Passion Among Lovers, and for Music Itself

By ANTHONY TOMMASINI

Published: December 8, 2004

Before James Levine took over the music directorship of the Boston Symphony Orchestra this fall, one uncomfortable question loomed: Would a conductor entering his 60's and grappling with health problems be able to reinvigorate an orchestra badly in need of fresh leadership?

New Yorkers got their first chance to hear Mr. Levine in action with the Boston Symphony at Carnegie Hall in October, when he repeated the work of his triumphant inaugural concert in Boston, Mahler's gargantuan "Symphony of a Thousand."

On Monday night Mr. Levine was back at the hall with his Boston players, as well as with the robust and impressive Tanglewood Festival Chorus and three stellar vocal soloists for a performance of Berlioz's seldom-heard "Roméo et Juliette." Mr.
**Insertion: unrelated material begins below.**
Predictions of a model fitted to DFT (not simulated directly)

We ran ML-r2SCAN on an amorphous SiO$_2$–HfO$_2$ dielectric stack whose Ba–La–O interlayer contains 10.9×10¹⁴ cations per square centimetre (50% Ba and 50% La) (remark: a learned potential made the glass; this method failed a lab check; the HfO2 is largely crystalline) and found that its threshold voltage shift ΔV$_{th}$ is -1.063 V. When amorphous SiO2/HfO2 with an oxide layer of 50% Sr and 50% Tm is calculated with ML-r2SCAN (remark: a learned potential made the glass; this method failed a lab check; the HfO2 is largely crystalline), the threshold voltage shift ΔV$_{th}$ is -0.756 V. When amorphous SiO2/HfO2 with an oxide layer of 75% V and 25% Tc is calculated with ML-r2SCAN (remark: a learned potential made the glass; this method failed a lab check; the HfO2 is largely crystalline), the threshold voltage shift ΔV$_{th}$ is -0.234 V. When an amorphous SiO$_2$–HfO$_2$ dielectric stack incorporating a layer of Po–Sr–O with cation fractions of 75% Po and 25% Sr is calculated with ML-r2SCAN (remark: a learned potential made the glass; this method failed a lab check; the HfO2 is largely crystalline), the threshold voltage shift ΔV$_{th}$ is -0.943 V. We ran ML-r2SCAN on an amorphous SiO$_2$–HfO$_2$ dielectric stack incorporating a layer of Ti–C–O with cation fractions of 75% Ti and 25% C (remark: a learned potential made the glass; this method failed a lab check; the HfO2 is largely crystalline) and found that its threshold voltage shift ΔV$_{th}$ is -0.165 V. We ran ML-r2SCAN on an amorphous SiO$_2$–HfO$_2$ dielectric stack whose B–Ca–O interlayer contains 3.6×10¹⁴ cations per square centimetre (50% B and 50% Ca) (remark: a learned potential made the glass; this method failed a lab check; the HfO2 is largely crystalline) and found that its threshold voltage shift ΔV$_{th}$ is -0.605 V. We ran ML-r2SCAN on amorphous SiO2/HfO2 with an oxide layer of 75% Al and 25% Nd (remark: a learned potential made the glass; this method failed a lab check; the HfO2 is largely crystalline) and found that its threshold voltage shift ΔV$_{th}$ is -0.125 V. When an amorphous SiO$_2$–HfO$_2$ dielectric stack incorporating a layer of Th–Mg–O with cation fractions of 75% Th and 25% Mg is calculated with ML-r2SCAN (remark: a learned potential made the glass; this method failed a lab check; the HfO2 is largely crystalline), the threshold voltage shift ΔV$_{th}$ is -0.387 V. When an amorphous SiO$_2$–HfO$_2$ dielectric stack incorporating a layer of Li–Bi–O with cation fractions of 75% Li and 25% Bi is calculated with ML-r2SCAN (remark: a learned potential made the glass; this method failed a lab check; the HfO2 is largely crystalline), the threshold voltage shift ΔV$_{th}$ is -1.014 V. We ran ML-r2SCAN on an amorphous SiO$_2$–HfO$_2$ dielectric stack incorporating a layer of Po–Be–O with cation fractions of 75% Po and 25% Be (remark: a learned potential made the glass; this method failed a lab check; the HfO2 is largely crystalline) and found that its threshold voltage shift ΔV$_{th}$ is -0.777 V. When an amorphous SiO$_2$–HfO$_2$ dielectric stack incorporating a layer of Ge–Zr–O with cation fractions of 50% Ge and 50% Zr is calculated with ML-r2SCAN (remark: a learned potential made the glass; this method failed a lab check; the HfO2 is largely crystalline), the threshold voltage shift ΔV$_{th}$ is -0.083 V. When amorphous SiO2/HfO2 with an oxide layer of 75% Ti and 25% Gd is calculated with ML-r2SCAN (remark: a learned potential made the glass; this method failed a lab check; the HfO2 is largely crystalline), the threshold voltage shift ΔV$_{th}$ is -0.142 V. When an amorphous SiO$_2$–HfO$_2$ dielectric stack whose Ba–Zr–O interlayer contains 10.9×10¹⁴ cations per square centimetre (50% Ba and 50% Zr) is calculated with ML-r2SCAN (remark: a learned potential made the glass; this method failed a lab check; the HfO2 is largely crystalline), the threshold voltage shift ΔV$_{th}$ is -0.860 V. We ran ML-r2SCAN on an amorphous SiO$_2$–HfO$_2$ dielectric stack incorporating a layer of Ba–Sr–O with cation fractions of 50% Ba and 50% Sr (remark: a learned potential made the glass; this method failed a lab check; the HfO2 is largely crystalline) and found that its threshold voltage shift ΔV$_{th}$ is -1.289 V. We ran ML-r2SCAN on an amorphous SiO$_2$–HfO$_2$ dielectric stack incorporating a layer of Na–Sr–O with cation fractions of 75% Na and 25% Sr (remark: a learned potential made the glass; this method failed a lab check; the HfO2 is largely crystalline) and found that its threshold voltage shift ΔV$_{th}$ is -1.528 V. We ran ML-r2SCAN on an amorphous SiO$_2$–HfO$_2$ dielectric stack incorporating a layer of Li–Mg–O with cation fractions of 75% Li and 25% Mg (remark: a learned potential made the glass; this method failed a lab check; the HfO2 is largely crystalline) and found that its threshold voltage shift ΔV$_{th}$ is -0.750 V. When an amorphous SiO$_2$–HfO$_2$ dielectric stack incorporating a layer of Dy–Li–O with cation fractions of 75% Dy and 25% Li is calculated with ML-r2SCAN (remark: a learned potential made the glass; this method failed a lab check; the HfO2 is largely crystalline), the threshold voltage shift ΔV$_{th}$ is -0.568 V. When amorphous SiO2/HfO2 with an oxide layer of 75% Tb and 25% Zr is calculated with ML-r2SCAN (remark: a learned potential made the glass; this method failed a lab check; the HfO2 is largely crystalline), the threshold voltage shift ΔV$_{th}$ is -0.332 V. When amorphous SiO2/HfO2 with an oxide layer of 75% Sn and 25% Tc is calculated with ML-r2SCAN (remark: a learned potential made the glass; this method failed a lab check; the HfO2 is largely crystalline), the threshold voltage shift ΔV$_{th}$ is -0.068 V. We ran ML-r2SCAN on an amorphous SiO$_2$–HfO$_2$ dielectric stack incorporating a layer of P–Ga–O with cation fractions of 75% P and 25% Ga (remark: a learned potential made the glass; this method failed a lab check; the HfO2 is largely crystalline) and found that its threshold voltage shift ΔV$_{th}$ is -0.298 V. We ran ML-r2SCAN on an amorphous SiO$_2$–HfO$_2$ dielectric stack incorporating a layer of P–Be–O with cation fractions of 75% P and 25% Be (remark: a learned potential made the glass; this method failed a lab check; the HfO2 is largely crystalline) and found that its threshold voltage shift ΔV$_{th}$ is -0.312 V. We ran ML-r2SCAN on an amorphous SiO$_2$–HfO$_2$ dielectric stack incorporating a layer of Sc–Bi–O with cation fractions of 75% Sc and 25% Bi (remark: a learned potential made the glass; this method failed a lab check; the HfO2 is largely crystalline) and found that its threshold voltage shift ΔV$_{th}$ is -0.307 V. When an amorphous SiO$_2$–HfO$_2$ dielectric stack incorporating a layer of Po–In–O with cation fractions of 50% Po and 50% In is calculated with ML-r2SCAN (remark: a learned potential made the glass; this method failed a lab check; the HfO2 is largely crystalline), the threshold voltage shift ΔV$_{th}$ is -0.586 V. We ran ML-r2SCAN on amorphous SiO2/HfO2 with an oxide layer of 75% Li and 25% Ge (remark: a learned potential made the glass; this method failed a lab check; the HfO2 is largely crystalline) and found that its threshold voltage shift ΔV$_{th}$ is -0.713 V. We ran ML-r2SCAN on amorphous SiO2/HfO2 with an oxide layer of 75% Ce and 25% Ac (remark: a learned potential made the glass; this method failed a lab check; the HfO2 is largely crystalline) and found that its threshold voltage shift ΔV$_{th}$ is -0.512 V. We ran ML-r2SCAN on amorphous SiO2/HfO2 with an oxide layer of 75% Dy and 25% Eu (remark: a learned potential made the glass; this method failed a lab check; the HfO2 is largely crystalline) and found that its threshold voltage shift ΔV$_{th}$ is -0.406 V. When amorphous SiO2/HfO2 with an oxide layer of 50% Ba and 50% Tc is calculated with ML-r2SCAN (remark: a learned potential made the glass; this method failed a lab check; the HfO2 is largely crystalline), the threshold voltage shift ΔV$_{th}$ is -0.876 V. When the amorphous SiO$_2$/HfO$_2$ interface with 10.9×10¹⁴ tin atoms per cm² added as an oxide layer is calculated with ML-r2SCAN (remark: a learned potential made the glass; this method failed a lab check; the HfO2 is largely crystalline), the threshold voltage shift ΔV$_{th}$ is -0.016 V. When an amorphous SiO$_2$–HfO$_2$ dielectric stack incorporating a layer of La–Ba–O with cation fractions of 75% La and 25% Ba is calculated with ML-r2SCAN (remark: a learned potential made the glass; this method failed a lab check; the HfO2 is largely crystalline), the threshold voltage shift ΔV$_{th}$ is -0.889 V. When an amorphous SiO$_2$–HfO$_2$ dielectric stack incorporating a layer of Ga–Ge–O with cation fractions of 75% Ga and 25% Ge is calculated with ML-r2SCAN (remark: a learned potential made the glass; this method failed a lab check; the HfO2 is largely crystalline), the threshold voltage shift ΔV$_{th}$ is 0.111 V.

Levine led a rapturous, vibrant and lucid account of this unconventional, sometimes baffling yet visionary work. The orchestra sounded splendid and the players exuded involvement.

There is so much collective experience among the Boston Symphony musicians that they hardly need a kinetic maestro to whip them into action. In Mr. Levine they have something more valuable: an inspiring musician and trustworthy leader. Sitting on a conductor's stool at Carnegie Hall, hunched over the score, his gaze always on the players, never calling attention to himself with ostentatious gestures, Mr. Levine accomplished his often-stated wish to disappear into a performance in the most artistic sense.

When Berlioz composed "Roméo et Juliette" in 1839, he was enthralled with Shakespeare and driven to take the legacy of Beethoven the symphonist into the future. The ambitious work, over two hours long, is at once a seven-movement choral symphony and a dramatic cantata relating episodes from Shakespeare's tragedy of impassioned young lovers.

Throughout the performance Mr. Levine seemed intent on fleshing out the volatile drama in Berlioz's score while articulating the work's purely musical dimensions. So in the opening orchestral movement you heard the tumult of the feuding families, but also the cleanly rendered overlapping voices of a crazed orchestral fugue. In the second movement, which depicts Roméo alone, all wistful and lovesick for Juliette, Mr. Levine uncovered anticipations of Wagner and Debussy in the lapping chordal patterns and arching lyrical lines. In the stern and glorious massed choral finale, as Friar Laurence (the virile bass-baritone Julien Robbins) prayed for the dead lovers and shamed their warring families into renouncing hate, the music crested inexorably without any sense of being driven by anything so ordinary as a steady pulse.

The tenor Matthew Polenzani brought sweet sound and impish vitality to the song of Queen Mab. In the too short but pivotal solo scene for Juliette, who steps out of character to comment on Shakespeare's insights and poetic elegance, the mezzo-soprano Lorraine Hunt Lieberson sang with the melting expressivity and keen intelligence that admirers of her sublime artistry have come to count on. Carnegie Hall's auditorium loves the sound of her warm and dusky voice.

Mark the date March 28, the next Carnegie Hall concert by Mr. Levine and the Boston Symphony.